Hilbert’s substantial philosophical claims about the finitary standpoint are difficult to flesh out. For instance, Hilbert appeals to the role of Kantian intuition for our apprehension of finitary objects (they are given in the faculty of representation). Supposing one accepts this line of epistemic justification in principle, it is plausible that the simplest examples of finitary objects and propositions, and perhaps even simple cases of finitary operations such as concatenations of numerals can be given a satisfactory account.

Of crucial importance to both an understanding of finitism and of Hilbert’s proof theory is the question of what operations and what principles of proof should be allowed from the finitist standpoint. That a general answer is necessary is clear from the demands of Hilbert’s proof theory, i.e., it is not to be expected that given a formal system of mathematics (or even a single sequence of formulas) one can “see” that it is consistent (or that it cannot be a genuine derivation of an inconsistency) the way we can see, e.g., that || + ||| = ||| + ||. What is required for a consistency proof is an operation which, given a formal derivation, transforms such a derivation into one of a special form, plus proofs that the operation in fact succeeds in every case and that proofs of the special kind cannot be proofs of an inconsistency.

Hilbert said that intuitive thought “includes recursion and intuitive induction for finite existing totalities.” All of this in its application in the domain of numbers, can be formalized in a system known as primitive recursive arithmetic (PRA), which allows definitions of functions by primitive recursion and induction on quantifier-free formulas. However, Hilbert never claimed that only primitive recursive operations count as finitary.

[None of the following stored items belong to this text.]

DFT results

| Crystal | Symmetry | Case | Theory | Remark | Result |
|---|---|---|---|---|---|
| Cs2MgSnTe4 | I-42m | (100) face, film thickness 4.5 Å | r2SCAN | - | surface energy 0.19 J/m² |
| Ba3Hf3As5P | Cm | - | MS0 | doubtful: it includes the strain energy of another functional's geometry | energy of formation -1.12 eV per atom |
| Pb4CdS3Se2 | R3m | (11-20) face, film thickness 6.2 Å | HISS | doubtful: the cell's symmetry or starting geometry may have kept it from a lower structure | electron affinity 3.95 eV |
| Y5ScAl4 | P4/mmm | (110) face, film thickness 7.5 Å | r2SCAN | - | density of states within about 0.2 eV of the Fermi level 1.187 states/eV per atom |
| ordered Al0.6In0.4P0.4Sb0.6 | Imm2 | - | HSE12s | doubtful: it includes the strain energy of another functional's geometry | energy of mixing from In5P2Sb3 and Al5P2Sb3 in the Imm2 structure -8.587 meV/atom |
| Bi3Te2Se2 | C2/m | (001) face, film thickness 14.8 Å | r2SCAN | - | mean distance to the nearest neighbour 2.910 Å; distance between the film's outermost nuclei 13.51 Å; shortest distance between two atoms 2.816 Å |
| GaAl2B2N5 | Imm2 | (010) face, film thickness 21.4 Å | r2SCAN+SOC | - | electron affinity 1.81 eV |
| MgMnIn4S8 | R3m | substitutional Sb impurity at the S site (next to 3 In and 1 Mg), on 1 of 16 sublattice sites | r2SCAN+rVV10 | not the ground state; doubtful: the moment doesn't fit the electron count, so bands are partly filled on this k-mesh | net spin moment of the cell 9.4 μB; largest spin moment on one atom 4.497 μB |
| Ca2MgSe3 | Immm | (100) face, film thickness 6.1 Å | HISS | - | theoretical smallest direct gap 1.511 eV |
| CaCu4In8 | C2/m | neutral Ca on the In site (10-fold site), 26-atom supercell, referenced to the pure elements | r2SCAN+SOC | doubtful: it includes the strain energy of another functional's geometry | defect formation energy -0.46 eV |
| Au5Cu3 | P4/mmm | (110) face, film thickness 4.0 Å | PBEsol | - | density of states within about 0.2 eV of the Fermi level 0.324 states/eV per atom |
| Hf4Ru5Sn | P4/mmm | (101) face, film thickness 9.5 Å | LDA | - | density of states within about 0.2 eV of the Fermi level 0.505 states/eV per atom |
| Ti6CuAl2 | P-62m | - | BEEF-vdW | - | volume 16.5 Å³ per atom |
| MgZn2Al2 | I4/mmm | (100) face, film thickness 9.7 Å | PBEsol | - | surface energy 1.11 J/m² |
| In2Al4P3As3 | P3m1 | - | r2SCAN | - | lattice constant a 4.030 Å; lattice constant c 19.95 Å |
| Y4PtGa3 | P1 | - | PBEsol | - | density of states within about 0.4 eV of the Fermi level 0.815 states/eV per atom |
Computed values

1. AlSe in P6₃mc, no. 186, freestanding sheet, 4 layers thick: HSE06@PBE calculated smallest direct gap 3.086 eV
With r²SCAN, we obtain for Ti22N29 in C2/m a formation energy of -1.65 eV/atom.

Calculations on diiron nitride in Pnnm with r²SCAN yield a formation energy of 0.00 eV/atom. Experiment gives Fe2N (phase not stated) a formation enthalpy of -3.762 kJ/mol (298 K).

Calculations on Sc2Rh3Ga9 in C2/c with r²SCAN yield a crystallographic density Dx of 7.74 g/cm3, a signed distance to the hull of all other phases (positive above) of -37 meV per atom, a cohesive energy Ec of 4.27 eV/atom and a density of states at the Fermi energy of 0.31 per eV per atom.

With HSE06, we obtain for Li2MgSiTe4 in Pmn21 a formation energy of -0.75 eV/atom.

Calculations on potassium tetrafluoroaluminate in P4/mbm with GW (G0W0 from r2SCAN) yield a calculated band gap of 12.54 eV.

Calculations on MnCrHfO7 in P-3 with r2SCAN+U+rVV10 (remark: the magnetic order is undecided) yield a total magnetic moment per atom of 0.30 μ_B/atom.

Calculations on GaTaF6 in P42/mcm with r2SCAN+rVV10 yield a V/N of 16.0 Å³ per atom.

With r²SCAN, we obtain for Sr7La5Os4O24 in P1 a crystallographic density Dx of 6.89 g/cm3, a signed distance to the hull of all other phases (positive above) of 36 meV per atom, a cohesive energy Ec of 6.00 eV/atom and a density of states at the Fermi energy of 0.12 per eV per atom.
First-principles data

(210)-oriented cubic perovskite FeSrO3 surface by DFT-r2SCAN => surface formation energy 1.2 J/m2
AlGeSe (R-3m), (0001) surface by r2SCAN+rVV10 => surface formation energy 0.1 J/m2
(111)-oriented In2RhCo surface (Fm-3m) by DFT-r2SCAN => surface formation energy 1.2 J/m2
(210)-oriented cubic double perovskite BiBaO3 surface by DFT-r2SCAN (remark: perhaps lowered by a distortion) => surface formation energy 0.7 J/m2
(10-13)-oriented AgSbTe surface (P3m1) by r2SCAN+rVV10 => surface formation energy 0.4 J/m2
(201)-oriented Ga4Fe2Li surface (P4/mmm) by DFT-r2SCAN => surface formation energy 1.2 J/m2
(11-22)-oriented Hg2Ti surface (P6/mmm) by r2SCAN+D4 => surface formation energy 1.0 J/m2
ZrMnNi (Amm2), (011) surface by DFT-r2SCAN => surface formation energy 2.0 J/m2
(20-1)-oriented FeCoTe2 surface (Pc) by DFT-r2SCAN (remark: may be polar) => surface formation energy 0.2 J/m2
(10-17)-oriented Sb2As2Se3 surface (R-3m) by r2SCAN+rVV10 => surface formation energy 0.4 J/m2
(111)-oriented AlMn2ReC surface (P4/mmm) by DFT-r2SCAN => surface formation energy 2.2 J/m2
MnSiO3 (P21/c), (120) surface by r2SCAN+U => surface formation energy 1.0 J/m2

First-principles data

r2SCAN + spin-orbit coupling predicts that n-type conduction in beta-Ag₂Te (P2₁/c, No. 14) (remark: The undoped crystal's own electrons and holes change the coefficient by 10 μV/K or more up to 10¹⁹ per cm³ at 300 K, up to 10¹⁹ at 600 K and up to 10²⁰ at 900 K, and the second set's often at heavier doping and lower temperature too. Those values, of which some even have their sign reversed, hang on the overlap, and on giving electrons and holes the same relaxation time. r2SCAN can close a real gap. HSE06 gives these bands a gap of 0.03 eV) has a Seebeck coefficient at 900 K (doping 1e+18 per cm³) of -2 μV/K, a Seebeck coefficient at 900 K (doping 1e+19 per cm³) of -12 μV/K and a Seebeck coefficient at 900 K (doping 1e+20 per cm³) of -63 μV/K.

HSE06 + spin-orbit coupling predicts that positive charge carriers (holes) in Ruddlesden-Popper CdRb₂Cl₄ has a Seebeck coefficient at 900 K (doping 1e+18 per cm³) of 797 μV/K, a Seebeck coefficient at 900 K (doping 1e+19 per cm³) of 598 μV/K, a Seebeck coefficient at 900 K (doping 1e+20 per cm³) of 401 μV/K and a Seebeck coefficient at 900 K (doping 1e+21 per cm³) of 205 μV/K.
Computed values

Within GFN1-xTB (tight binding), orthorhombic ordered InAs₀.₈Sb₀.₂ in No. 44 is found to have a volume of 29.3 Å³ per atom.
Within DFT (r2SCAN), orthorhombic ordered Zr₀.₅Hf₀.₅N in No. 59 is found to have a volume of 11.8 Å³ per atom.
tetragonal Ti-Ag compound TiAg₂ in No. 129 was studied in hybrid DFT (HSE06), where its volume equals 17.5 Å³ per atom.
Within r2SCAN+rVV10, BP in Fmm2 is found to have a volume of 16.8 Å³ per atom. Experimentally, BP (F-43m) has a volume of 11.68 Å³/atom (diffraction).
Within MS1, orthorhombic hafnium titanium silicide (HfTi₂Si₆) in No. 21 is found to have a volume of 14.8 Å³ per atom.
rhombohedral sodium silver antimonide (Na₃Ag₃Sb₂) in No. 166 (+2% uniaxial strain along [0001]) was studied in hybrid DFT (HSE06), where its volume equals 26.8 Å³ per atom.
trigonal cesium cadmium thallium chloride (CsCdTlCl₆) in No. 149 was studied in r2SCAN+SOC, where its volume equals 34.9 Å³ per atom.
hexagonal sodium beryllium phosphide (NaBeP) in No. 194 was studied in hybrid DFT (HSE06), where its volume equals 17.1 Å³ per atom.
orthorhombic LiOH (anhydrous lithium hydroxide) in No. 40 was studied in DFT-PBEsol, where its volume equals 7.6 Å³ per atom. In experiments on LiOH (P4/nmm), the volume is 9.08 Å³/atom (diffraction).
Within DFT-PBEsol, hexagonal Zr-In compound Zr₄In₃ in No. 191 is found to have a volume of 21.5 Å³ per atom.
Within hybrid DFT (HSE06), orthorhombic ordered Mg₀.₅Zn₀.₅S₀.₇₅Te₀.₂₅ in No. 38 (at 1 GPa) is found to have a volume of 23.2 Å³ per atom.
tetragonal yttrium dicarbide (+2% uniaxial strain along [110]) was studied in DFT-PBEsol, where its volume equals 13.7 Å³ per atom. In the lab, unstrained YC2 (I4/mmm) shows a volume of 13.95 Å³/atom (diffraction).
hexagonal iron gallium silicide (Fe₃GaSi₂) in No. 191 (+0.8% biaxial strain in the (0001) plane) was studied in HSE03, where its volume equals 14.3 Å³ per atom.
Within PET-OMAD-S (machine-learned potential), rhombohedral La₂Ge₂Se in No. 166 (at 6 GPa) is found to have a volume of 23.3 Å³ per atom.
Within DFT-PBEsol, tetragonal strontium titanium carbide (SrTi₂C₂) in No. 139 is found to have a volume of 16.3 Å³ per atom.
Ba2CN2Cl2 in C2/m was studied in SG4, where its volume equals 24.1 Å³ per atom.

Calculated properties

- beta-Ga2O3 (space group C2/m), Mg on Ga's site, on the Ga site with 6 O neighbours at a mean 2.00 Å, net spin 2 μB at charge +1 and 1 μB at charge 0, in a metastable form at charge 0: HSE06 + one-dimensional multiphonon theory (remark: the carrier changes its orbital on the way; the host also self-traps holes; from an extrapolated curve; near or past the s-wave limit, so it only shows fast capture; such values missed their lab check badly, and real capture can be far faster) direct NMP hole capture cross section, 300 K, charge state 0 3.2e-16 cm², direct NMP hole capture cross section, 150 K, charge state 0 1.4e-16 cm², direct NMP hole capture cross section, 450 K, charge state 0 5.3e-16 cm², direct multiphonon hole capture coefficient at room temperature for the defect in charge state 0 1.9e-09 cm³/s, thermal activation energy of σ_p near 300 K, hole capture by the defect in charge state 0 0.04 eV
- methylated amorphous SiO2 (a model of SiOCH), with 2.8 Si-CH3 and 1.4 OH per nm², carrying the product of O-H* + Ru(C6H6)(chd) → O-Ru(C6H6)(chd·H)*, H2 adsorbed, 1.45 nm² cell: optB88-vdW//r2SCAN+rVV10 (remark: not checked against measurements; one patch of a glass that a learned potential made; the slab may have a lower form) ΔE_ads for the molecularly adsorbed state (negative = stable) -0.10 eV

Calculated properties

Q: What does DFT (PBEsol) give for the (0001) surface of KMo3Te3 (P63/m) (9.1 Å film)?
A: The surface energy is 0.85 J/m².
formula	symmetry	theory	remark	E_mix (ref. SnSiTe3 and SnGeTe3, both P-31m) [meV per atom]
ordered SnSi0.5Ge0.5Te3	P31m, no. 157	PET-OMAD-S (machine-learned potential)	doubtful: it includes the strain energy of another functional's geometry	0.095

Computed values

KIrSe2 [R3m] by HSE06 → calculated band gap 1.93 eV
trigonal GeBi$_{4}$Te$_{7}$ [P$\bar{3}$m1], uniaxially strained by -1.6% along [11$\bar{2}$0] by evGW0@PBEsol → calculated band gap 0.80 eV [experimental value: unstrained GeBi4Te7 (P-3m1): band gap = 0.21 eV (powder, temperature dependence of resistivity in the intrinsic region)]
tetragonal AlYPd$_{2}$ [P4/mmm], in the MgYPd$_{2}$ lattice by HSE06 → calculated band gap 0.00 eV
monoclinic K$_{3}$GeSe$_{3}$ [C2/m] by GW (G0W0@r2SCAN) → calculated band gap 3.73 eV
cubic CsKTe [F$\bar{4}$3m] by HSE06 → calculated band gap 2.63 eV
L12 TaCo$_{3}$ [Pm$\bar{3}$m], +2.4% equibiaxial strain in (111), other strain components zero by r2SCAN → calculated band gap 0.00 eV
KAg3ZrSe4 [P-43m], +1.6% uniaxial strain along [110], other dimensions held by r2SCAN → calculated band gap 1.51 eV
monoclinic Li$_{2}$LaYSe$_{4}$ [P2/m] by DD-PBE0 → calculated band gap 2.62 eV
L21 TiPd$_{2}$In by HSE03 → calculated band gap 0.00 eV
monoclinic Mg$_{2}$CdC$_{3}$N$_{6}$ [C2/m] by HSE06 → calculated band gap 4.07 eV
rhombohedral MgCaO$_{2}$ [R$\bar{3}$m], -1.6% equibiaxial strain in (0001) by r2SCAN+D3(BJ) → calculated band gap 4.95 eV
hexagonal NaAgSe [P6$_{3}$/mmc] by r2SCAN → calculated band gap 0.23 eV
tetragonal Zr$_{3}$PdZn$_{2}$ [P4/mmm] by LDA → calculated band gap 0.00 eV
KGeAs [P63mc], on the lattice of KGeP by HSEsol → calculated band gap 1.30 eV
monoclinic SrTaF$_{7}$ [P2$_{1}$/m] by HSE06 → calculated band gap 7.81 eV
rhombohedral PbHgSe$_{2}$ [R3m] by HSE06 → calculated band gap 1.08 eV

First-principles data

formula, case, functional, remark, energy relative to 0.75 rock-salt MgO + 0.25 rock-salt SrO [meV per formula unit]
rocksalt MgO with 4 Mg replaced by Sr in a supercell of 16 formula units, "single quasi-random supercell, zero stress", DFT (PBEsol), not checked against measurements, 368.4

O₂W, slab cut parallel to the (100) plane, around 10 Å in thickness / PBEsol / density of states within about 0.2 eV of the Fermi level: 0.377 states/eV per atom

Although Hilbert and his collaborators used methods which go beyond the primitive recursive and accepted them as finitary, it is still unclear whether they (a) realized that these methods were not primitive recursive and (b) whether they would still have accepted them as finitary if they had. The conceptual issue is which operations should be considered as finitary. Since Hilbert was less than completely clear on what the finitary standpoint consists in, there is some leeway in setting up the constraints, epistemological and otherwise, an analysis of finitist operation and proof must fulfill. Hilbert characterized the objects of finitary number theory as “intuitively given,” as “surveyable in all their parts,” and said that their having basic properties must “exist intuitively” for us. This characterization of finitism as primarily to do with intuition and intuitive knowledge has been emphasized in that what can count as finitary on this understanding is not more than those arithmetical operations that can be defined from addition and multiplication using bounded recursion.

Rejecting the aspect of representability in intuition as the hallmark of the finitary; one could take finitary reasoning to be “a minimal kind of reasoning supposed by all non-trivial mathematical reasoning about numbers” and analyze finitary operations and methods of proof as those that are implicit in the very notion of number as the form of a finite sequence. This analysis of finitism is supported by Hilbert’s contention that finitary reasoning is a precondition for logical and mathematical, indeed, any scientific thinking.